The H2East project is intended to connect hydrogen production sites with industrial demand centers in South Humberside and Nottinghamshire. By providing the first sections of transmission capacity for hydrogen, the pipeline is expected to help decarbonize heavy industry and enable low-carbon dispatchable power in the area.
As Owner’s Engineer, DNV will review and assure the FEED contractor’s work so that the design is technically robust, buildable, and aligned with hydrogen-specific safety and performance requirements. The company will draw on insights from its hydrogen testing facilities and research programs, including material performance studies, repurposing studies, and safety modeling, to address uncertainties at an early stage. This is intended to reduce project risk, avoid costly redesigns, and ensure that the design can withstand regulatory, financial, and operational scrutiny.

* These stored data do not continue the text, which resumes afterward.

{"formula": "NbO2I", "sg": "P21/m", "xc": "r2SCAN+D4", "volume [Å³ per atom]": 20}
{"formula": "YNbN2", "sg": "R-3m", "xc": "r2SCAN", "volume [Å³ per atom]": 12}
{"formula": "Mg2SnSe4", "sg": "I-4", "xc": "HSE06+D3", "volume [Å³ per atom]": 26}
{"formula": "ArTl2ThN2", "sg": "R-3m", "xc": "r2SCAN+rVV10", "volume [Å³ per atom]": 25}
{"formula": "Sr2Be2TiO6", "sg": "R-3m", "xc": "r2SCAN", "volume [Å³ per atom]": 11}
{"formula": "CaLaIr2P", "sg": "C2", "xc": "r2SCAN", "volume [Å³ per atom]": 21}
{"formula": "chalcopyrite CuAlSe2", "xc": "HSE06", "volume [Å³ per atom]": 22, "lab value": "volume 21.54 Å³/atom (diffraction)"}
{"formula": "BiHgO2Cl", "sg": "C2/c", "xc": "r2SCAN+rVV10", "volume [Å³ per atom]": 19}
{"formula": "Ca4Bi2Te", "sg": "Pbam", "xc": "r2SCAN+rVV10", "volume [Å³ per atom]": 35}
{"formula": "ThP2", "sg": "P21/m", "xc": "r2SCAN+rVV10", "volume [Å³ per atom]": 22}
{"formula": "Pd3CdH2", "sg": "Cmmm", "xc": "r2SCAN", "volume [Å³ per atom]": 12}
{"formula": "Ta3MoC4", "sg": "Pm-3m", "xc": "r2SCAN", "volume [Å³ per atom]": 11}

“This project matters especially because hydrogen infrastructure must be engineered for a system that does not yet fully exist,” said Hari Vamadevan, Senior Vice-President and Regional Director for the UK & Ireland, Energy Systems at DNV. “Our role is to challenge assumptions, test design decisions against real-world behaviour, and bring evidence from global hydrogen research into the earliest stages of planning. It relies on our proven capability to combine deep gas industry expertise with specialized hydrogen competency and major project risk management. If the foundational engineering is right, the UK can scale hydrogen production and transport safely, efficiently, and at lower cost.”